Laurie introduces us to the OARRs (Outcomes, Agenda, Roles and Rules) Graphic Guide® template on the wall. This chart addresses participants’ expectations at the beginning of a meeting and makes sure everyone is in alignment. We all set to copying the format into our sketchbooks. I’m already loving this new way of taking notes. It feels quite natural and slightly subversive; like I’m not supposed to be drawing while someone is talking.
Laurie directs our attention to the big wall paper and draws a star person in the center. She then draws a horizontal line across middle of the paper (a ‘horizon” line) and writes the word “Roots” to the left of the star person. At the top left she puts the word “Hopes” and titles the piece “Introductions.” Participants take turns sharing our backgrounds (Roots) and what we expect from the workshop (Hopes). Laurie writes what we say on the big paper, and the chart begins to fill with key concepts, grouped thematically. Our comments begin to crystallize and patterns start to appear. It really does seem like magic, and Laurie makes it look easy.
We’re now getting an explanation of the Group Graphics® Keyboard. Based on Arthur M. Young’s Theory of Process, the Group Graphics® Keyboard is the framework The Grove uses to organize display formats. Reading from left to write, the keyboard progresses from simple to complex formats. The formats are: Poster, List, Cluster, Grid, Diagram, Drawing, and Mandala. Each format serves a different purpose to move people through information. We focus mostly on lists and clusters. Lists are the most exact representation of what’s happening in the room, while clusters activate comparisons and are perfect for creative sharing.
The rest of the day pretty much goes by in a happy blur. After lunch, we get a chance to work with the big paper and use the force of our bodies to create horizontal and vertical lines, make circles and get comfortable drawing on a large scale. Throughout the afternoon, we’re all fussing with the markers and pencils at our tables, drawing in our sketchbooks, laughing, and gradually getting the hang of drawing star people. We’re done a little after 5p I’m exhilarated and exhausted.
Reflections from my sketchbook: “I’m finding my drawing ability has very little to do with being able to distill information. I have a strong urge to connect with others and that gets in the way of listening and recording. My first instinct is to build rapport and I’m learning now to think more about outcomes. What is the community expectation and goal of an exercise? I also get stage fright at the prompts! Which then makes me forget what we’re supposed to be doing. The drive to be a good student—to learn everything quickly—sometimes hampers me. This feels a lot like improv, and I need to let go of being perfect and let myself relax.”
Today Laurie introduces us to the concept of templates. My “blank paper” anxiety immediately goes down when she puts up a template. Templates take care of the architecture of the page so that the graphic recorder or facilitator can concentrate on what people are saying and on organizing the information. Laurie encourages us to start with our strengths as a graphic facilitator and build on them. I think my strength is to know to use templates!

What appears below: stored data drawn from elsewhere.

Formula	Symmetry	Functional	Result
orthorhombic zinc iron oxide (ZnFeO₂)	Pna2₁, No. 33	r2SCAN+U	magnetization M 0.00 μB/atom
Y6B	R-3m	r2SCAN meta-GGA	average volume per atom 28.6 Å³ per atom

DFT results

Sr4La4Al6WSiO24 in R3, no. 146 was studied in hybrid DFT (HSE06), where its calculated E_gap equals 3.77 eV.

B22P3Se4 in P-3m1, no. 164 was studied in hybrid DFT (HSE06), where its calculated E_gap equals 3.33 eV.

Within OFR2, Mn2OsN in P-6m2, no. 187 is found to have a calculated E_gap of 0.00 eV.

Within hybrid DFT (HSE06), MgZnGe2As4 in I-4, no. 82 is found to have a calculated E_gap of 1.15 eV.

Within hybrid DFT (HSE06), ScNb3O6 in P6322, no. 182 is found to have a calculated E_gap of 2.05 eV.

Within hybrid DFT (HSE06), silicon carbide (SiC) in Pbca, no. 61 is found to have a calculated E_gap of 3.28 eV. In the lab, SiC (3C) shows a band gap of 2.3 eV (indirect; same value listed for 0 K and room temperature).

PbInTeI in R3m was studied in hybrid DFT (HSE06), where its calculated E_gap equals 0.71 eV.

Within hybrid DFT (HSE06), Ta2VWSe6 in P6322, no. 182 is found to have a calculated E_gap of 1.13 eV.

K5InSe4 in Pbca, no. 61 was studied in hybrid DFT (HSE06), where its calculated E_gap equals 2.83 eV.

LaNb2B6 in Cmmm, no. 65 was studied in DFT (r2SCAN), where its calculated E_gap equals 0.00 eV.

Within hybrid DFT (HSE06), cesium fluoride (CsF) in P63/mmc, no. 194 is found to have a calculated E_gap of 7.24 eV. When CsF (Fm-3m) is measured, the band gap is 9.9 eV.

Within DD-r2SCANH with spin-orbit coupling, Cs2Ag2Cu2TaVTe8 in P2, no. 3 is found to have a calculated E_gap of 1.47 eV.

2H-molybdenum diselenide was studied in hybrid DFT (HSE06), where its calculated E_gap equals 1.39 eV. When it is measured, the band gap is 1.1 eV (2H, indirect).

Within hybrid DFT (HSE06), Ge2SeS in P21/m is found to have a calculated E_gap of 1.54 eV. In the lab, Ge2SeS (alloy, Pnma) shows a band gap of 1.28 eV (optical absorption).

Cs2Ge2O3 in I213, no. 199 was studied in TASK, where its calculated E_gap equals 2.82 eV.

Within r2SCANh, ordered Mg0.5Zn0.5O in P3m1, no. 156 is found to have a calculated E_gap of 2.85 eV. When Mg0.5Zn0.5O (alloy) is measured, the band gap is 4.5 eV (film, metastable solid solution).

Computed values

compound  symmetry  system  measured  functional  result
SrZnO2  Pnma  -  -  r2SCAN  shear modulus 55 GPa; Young's modulus 139 GPa
cristobalite-type BPO4  I-4  wavelength: 1064  -  at 1064 nm, r²SCAN carried to HSE06's gap by Miller's rule  largest phase-matched effective d at 1064 nm 0.00 pm/V; phase-matched d²/n³ at 1064 nm 0.00 pm²/V²; powder's d at 1064 nm 0.60 pm/V; largest d for like polarisations at 1064 nm 0.82 pm/V
Mg2FeWO6  R3  -  -  PBE  net moment 0.00 μB per atom
Fe4Ni5As5  I-4  -  -  r2SCAN  theoretical band gap 0.00 eV
Na4Ta5W4H12  I4/mmm  -  -  r2SCAN  energy of formation -0.17 eV per atom
NaPt6Zn4In  P4/mmm  -  -  r2SCAN  shear modulus 60 GPa; Young's modulus 161 GPa
LiMn2As2  I4/mmm  -  -  r2SCAN  energy of formation -0.48 eV per atom
Cr3CAs  I4/mcm  -  -  r2SCAN  energy of formation -0.07 eV per atom
FeNb2O6  P42/mnm  -  FeNb2O6 (Pbcn): ordered moment = 3.87 μB (for Fe, 4.2 K)  r²SCAN+U  largest atomic moment 3.49 μB; magnetisation 0.00 T; lead of parallel spins over the best other order -3 meV per magnetic atom
Gd2InGe2  P4/mbm  -  -  PBE  bulk modulus 62 GPa
LiMn2AlTe4  I-42m  -  -  r²SCAN+rVV10  energy of formation -0.61 eV per atom
Ni3B2  Fm-3m  -  -  r2SCAN  net moment 0.00 μB per atom
SrAgSb  P63/mmc  -  -  HSE06  energy of formation -0.86 eV per atom
Cs2PdH4  P42/mnm  -  -  r²SCAN+rVV10  energy of formation -0.35 eV per atom
BeMnAl2O6  P-1  -  -  r²SCAN+U  energy of formation -2.83 eV per atom
MgMnN2  Pnma  -  -  r2SCAN  volume 10.7 Å³ per atom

Computed values

Cu2SiSe3 in Cmc21, (100)-oriented surface, 5.7 Å film
functional: DFT (PBEsol)
surface energy σ: 0.3 J/m2

Hf2ZrNbN4 in I-4m2, (100)-oriented surface, 11.2 Å film
functional: PET-OMAD-S (machine-learned potential)
surface energy σ: 1.3 J/m2

Ti5RhCo4 in P4/mmm, (101)-oriented surface, 11.5 Å film
functional: DFT (PBEsol)
surface energy σ: 2.6 J/m2

BaSrCdAs2 in Cmc21, (010)-oriented surface, 8.7 Å film
functional: r2SCAN meta-GGA
surface energy σ: 0.7 J/m2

Computed values

r2SCAN+rVV10//rev-vdW-DF2 run on Mo((CH3)3CN)2(N(CH3)2)2 adsorbed on Mo(110) precovered with 3.4 N(CH3)2 per nm², in-plane cell area 1.75 nm² (remark: the same calculation in rev-vdW-DF2 missed its lab check on clean surfaces) finished: adsorbate binding energy (negative = attractive) = -0.69 eV
rev-vdW-DF2//r2SCAN+rVV10 run on Hf(OtBu)4 adsorbed on 4H-SiC(0001), with one OH on each top Si atom, non-dissociative adsorption, θ = 0.56 nm⁻² (remark: not checked against measurements; an idealized termination) finished: electronic adsorption energy ΔE_ads, exothermic negative = -0.73 eV
rev-vdW-DF2 run on adsorbed N2 on Al/Sc-terminated Al3Sc(111) (remark: this method missed its lab check) finished: adsorbate binding energy (negative = attractive) = -0.91 eV, formation energy w.r.t. NH3(g) + H2(g) = 0.77 eV
optB88-vdW//rev-vdW-DF2 run on adsorbed CH3F on N/Ti-terminated TiN(100) (remark: the same calculation in rev-vdW-DF2 missed its lab check) finished: adsorbate binding energy (negative = attractive) = -0.45 eV, reaction energy to form it from the gases CH4, HF and H2 = 0.62 eV
rev-vdW-DF2 run on CH3C(O)NCH2 adsorbed on Rh(111) (remark: this method missed its lab check) finished: adsorbate binding energy (negative = attractive) = -2.47 eV, E_form using CH4, NH3, H2O and H2 gases as references = 2.48 eV
HSE06-D3//r2SCAN+rVV10 run on Si(nPr)Cl3 adsorbed on amorphous SiO2 with 2.1 OSiMe3 and 2.1 OH per nm², coverage 0.69 per nm², intact (remark: not checked against measurements; distant slab atoms move, so it may depend on the cell's size; one small patch, and a learned potential made the glass; the surface is metastable, as it has a lower form) finished: electronic adsorption energy ΔE_ads, exothermic negative = -0.77 eV
ωB97M-V//r2SCAN+rVV10 run on HfCl4 on clean anatase TiO2(001), non-dissociative adsorption, θ = 0.78 nm⁻² (remark: not checked against measurements; the real surface's reconstruction is left out; a bond of the surface opens) finished: electronic adsorption energy ΔE_ads, exothermic negative = -4.12 eV
RPA+rSE@PBEsol//r2SCAN+rVV10 run on HfCl4 on amorphous HfO2 with 6.7 OH/nm², non-dissociative adsorption, θ = 0.84 nm⁻² (remark: not checked against measurements; one small patch, and a learned potential made the glass) finished: electronic adsorption energy ΔE_ads, exothermic negative = -2.87 eV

The four flows of facilitation are: Attention, Energy, Information and Operations. Laurie displays these flows graphically and links them to the Meyers-Briggs types of Intuition, Feeling, Thinking and Sensing. I try to remember these as I work in our small-group activities. I find that I’m either concentrating on facilitating the group OR I am trying to record what’s being said. It’s not as easy as it looks. Deep breath.
The third day I finally break through my anxiety about drawing, facilitating and incorporating all of this information. I experience doing graphic recording without apprehension and feel the “flow” of it. The ideas start coming together for me internally and I’m able to see how to have fun with the process. I can’t believe it has been only three days. I’m now ready to face that blank paper.